Old McDonald’s Farm
By Clif Knight
Our farm looked a lot like the musical Old McDonald’s Farm in the 1940s and 1950s. It had mules, cows, hogs, chickens, two hound dogs and a barn cat. Amenities were a barn with three stables, three cribs, a hayloft, three chicken houses and a fenced pasture with running water, grass, shade trees and running room. A father, mother and seven children occupied its five-room frame house and accepted as part of the territory an occasional rooster’s crow, cow’s moo and mule’s bray.
While its animals were many in number, two breeds – goats and guineas –were missing, and for good reasons.
My father parted ways with goats in the winter of 1946 after two of them jumped into his wagon and ate a new pair of leather lines.

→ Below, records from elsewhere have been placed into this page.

Relaxed structures: Si3N4

Biaxial strain was applied to Si3N4 in the (001) plane. Positive strain is tensile. The atoms and the rest of the lattice relaxed, so that the only stress is the imposed one.

Si3N4 (I-43d), +1% biaxial strain in the (001) plane, relaxed in PBE (VASP):
{"group": "I-42d", "cell": {"a": 6.553, "c": 6.422}, "sites": [["N", "16e", 0.0325, 0.7184, 0.406], ["Si", "4a", 0, 0, 0], ["Si", "8d", 0.126, 0.25, 0.625]]}

Si3N4 (I-43d), +2% biaxial strain in the (001) plane, relaxed in PBE (VASP):
{"group": "I-42d", "cell": {"a": 6.618, "c": 6.358}, "sites": [["N", "16e", 0.0335, 0.7184, 0.4056], ["Si", "4a", 0, 0, 0], ["Si", "8d", 0.1268, 0.25, 0.625]]}

Si3N4 (I-43d), +3% biaxial strain in the (001) plane, relaxed in PBE (VASP):
{"group": "I-42d", "cell": {"a": 6.683, "c": 6.296}, "sites": [["N", "16e", 0.0344, 0.7183, 0.405], ["Si", "4a", 0, 0, 0], ["Si", "8d", 0.1276, 0.25, 0.625]]}

Si3N4 (I-43d), +3% biaxial strain in the (001) plane, other dimensions held, relaxed in PBE (VASP):
{"group": "I-42d", "cell": {"a": 6.683, "c": 6.488}, "sites": [["N", "16e", 0.0343, 0.7169, 0.4073], ["Si", "4a", 0, 0, 0], ["Si", "8d", 0.1263, 0.25, 0.625]]}
Relaxed surfaces of Y2CoAl4Ge2 (I4/mmm)

Miller indices refer to the conventional cell with roughly a = 4.1 Å, c = 19.4 Å. A slab's termination, or an adsorbate's site, needn't be the most stable one. Unless it was free, the lattice is the bulk crystal's, which may come from another functional.

A (001) slab (8 Al, 2 Co, 4 Ge and 4 Y atoms), relaxed in r2SCAN:
18
Lattice="4.114 0 0 0 4.114 0 0 0 32.1814" pbc="T T F"
Y 0 0 7.782
Ge 2.057 2.057 8.021
Al 2.057 0 9.979
Al 0 2.057 9.979
Co 0 0 11.19
Al 2.057 0 12.516
Al 0 2.057 12.516
Ge 2.057 2.057 14.382
Y 0 0 14.836
Y 2.057 2.057 17.346
Ge 0 0 17.799
Al 2.057 0 19.665
Al 0 2.057 19.665
Co 2.057 2.057 20.992
Al 2.057 0 22.202
Al 0 2.057 22.202
Ge 0 0 24.161
Y 2.057 2.057 24.399
Relaxed crystal structures

Ba4Ru3O10 (Cmce), relaxed in r2SCAN:
{"group": "Cmce", "cell": {"a": 5.78, "b": 13.27, "c": 13.106}, "sites": [["Ba", "8f", 0, 0.0352, 0.3619], ["Ba", "8f", 0, 0.2385, 0.1112], ["Ru", "4a", 0, 0, 0], ["Ru", "8f", 0, 0.124, 0.8509], ["O", "8e", 0.25, 0.3777, 0.25], ["O", "8f", 0, 0.0338, 0.1533], ["O", "8f", 0, 0.2319, 0.3535], ["O", "16g", 0.2295, 0.1115, 0.9638]]}

BaPtO3 (P63/mmc), relaxed in r2SCAN:
{"group": "P6_3/mmc", "cell": {"a": 5.675, "c": 5.491}, "sites": [["Ba", "2d", "1/3", "2/3", 0.75], ["Pt", "2a", 0, 0, 0], ["O", "6h", 0.1526, 0.3052, 0.25]]}

BaPtO3 (P63cm), relaxed in r2SCAN:
{"group": "P6_3cm", "cell": {"a": 9.802, "c": 5.587}, "sites": [["Ba", "6c", 0.3342, 0, 0], ["Pt", "2a", 0, 0, 0.1217], ["Pt", "4b", "1/3", "2/3", 0.3719], ["O", "6c", 0.1513, 0, 0.3703], ["O", "12d", 0.1827, 0.5154, 0.6235]]}

BaPtO3 (Pnma), relaxed in r2SCAN:
{"group": "Pnma", "cell": {"a": 5.589, "b": 5.73, "c": 9.67}, "sites": [["Ba", "4c", 0.7507, 0.25, 0.5849], ["Pt", "4c", 0.1249, 0.25, 0.2502], ["O", "4c", 0.3767, 0.25, 0.4032], ["O", "8d", 0.3762, 0.4736, 0.1735]]}

BaPdO2 (Pnma), relaxed in r2SCAN:
{"group": "Pnma", "cell": {"a": 5.688, "b": 6.019, "c": 8.783}, "sites": [["Ba", "4c", 0.817, 0.25, 0.5977], ["Pd", "4c", 0.095, 0.25, 0.247], ["O", "8d", 0.3475, 0.4716, 0.1815]]}

BaB2O4 (I422), relaxed in r2SCAN:
{"group": "I422", "cell": {"a": 6.231, "c": 5.842}, "sites": [["Ba", "2a", 0, 0, 0], ["B", "4d", 0, 0.5, 0.25], ["O", "8j", 0.1429, 0.6429, 0.25]]}

BaIrO3 (Pnma), relaxed in r2SCAN:
{"group": "Pnma", "cell": {"a": 5.161, "b": 5.794, "c": 9.926}, "sites": [["Ba", "4c", 0.2471, 0.25, 0.0844], ["Ir", "4c", 0.0905, 0.25, 0.7498], ["O", "4c", 0.3423, 0.25, 0.5925], ["O", "8d", 0.1584, 0.5174, 0.3294]]}

BaPtO3 (Pbca), relaxed in r2SCAN:
{"group": "Pbca", "cell": {"a": 11.242, "b": 9.859, "c": 5.589}, "sites": [["Ba", "8c", 0.1277, 0.5826, 0.7491], ["Pt", "8c", 0.1203, 0.2499, 0.1249], ["O", "8c", 0.1204, 0.4001, 0.3761], ["O", "8c", 0.2345, 0.1753, 0.3765], ["O", "8c", 0.0064, 0.1745, 0.3765]]}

At that time, we were living in a sharecropper’s house, four miles from our newly purchased farm. The farm was not cultivated during World War II and needed a lot of work to prepare its land for a crop the following spring.

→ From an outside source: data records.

Relaxed structures: ZrTa4C5

In ZrTa4C5, one C atom in 15 (next to 4 Ta and 2 Zr) was replaced by N or Ge. All runs used one cell of 30 atoms, in which the atoms and the lattice relaxed.

N substituting for C (next to 4 Ta and 2 Zr) in ZrTa4C5 (I4/m), 1 in 15, relaxed in PBEsol (VASP):
{"group": "I4/m", "cell": {"a": 7.087, "c": 13.418}, "sites": [["C", "4e", 0, 0, 0.3321], ["C", "8h", 0.1021, 0.3064, 0.5], ["C", "16i", 0.1001, 0.3047, 0.1664], ["N", "2a", 0, 0, 0], ["Ta", "8h", 0.1068, 0.3077, 0], ["Ta", "16i", 0.1002, 0.2986, 0.3327], ["Zr", "2b", 0, 0, 0.5], ["Zr", "4e", 0, 0, 0.1647]]}

Ge substituting for C (next to 4 Ta and 2 Zr) in ZrTa4C5 (I4/m), 1 in 15, relaxed in PBEsol (VASP):
{"group": "I4/m", "cell": {"a": 7.176, "c": 13.596}, "sites": [["C", "4e", 0, 0, 0.3363], ["C", "8h", 0.1081, 0.3029, 0.5], ["C", "16i", 0.1008, 0.3062, 0.1672], ["Ge", "2a", 0, 0, 0], ["Ta", "8h", 0.1123, 0.3229, 0], ["Ta", "16i", 0.1012, 0.3009, 0.333], ["Zr", "2b", 0, 0, 0.5], ["Zr", "4e", 0, 0, 0.1783]]}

Our dad devoted much of his wintertime labor to that task, leaving early in his mule-drawn wagon and spending the day working in the fields.
On this particular day, he chose to attach a new pair of Sears & Roebuck leather wagon lines to the mules’ harness. When he unhitched the mules, he removed the leather lines and placed them in the wagon bed for safekeeping.
Later that day, he returned to the wagon and was shocked to find two goats, a nanny and a Billy, chewing on the lines. The only thing they left untouched were the metal fittings.
His dislike for goats left a bitter memory in his mind and removed any hope us boys had of someday having a goat wagon.
A flock of guineas joined the ranks of our farm animals a couple of years later after an invasion of boll weevils put cotton production in harm’s way. Guineas were recommended as an inexpensive way to get rid of the weevils before they attacked the tiny bolls of cotton.
The guineas did spend a lot of time roaming around in the cotton fields; however, they were pests and as noisy as a flock of blackbirds when they were strutting around in our yard.
They lost their welcome when they began congregating outside the bedroom window of my parents and waking them up with their chattering on Sunday mornings.
Subsequently, they were cooped up and sold to the peddler when he made his next stop at our house.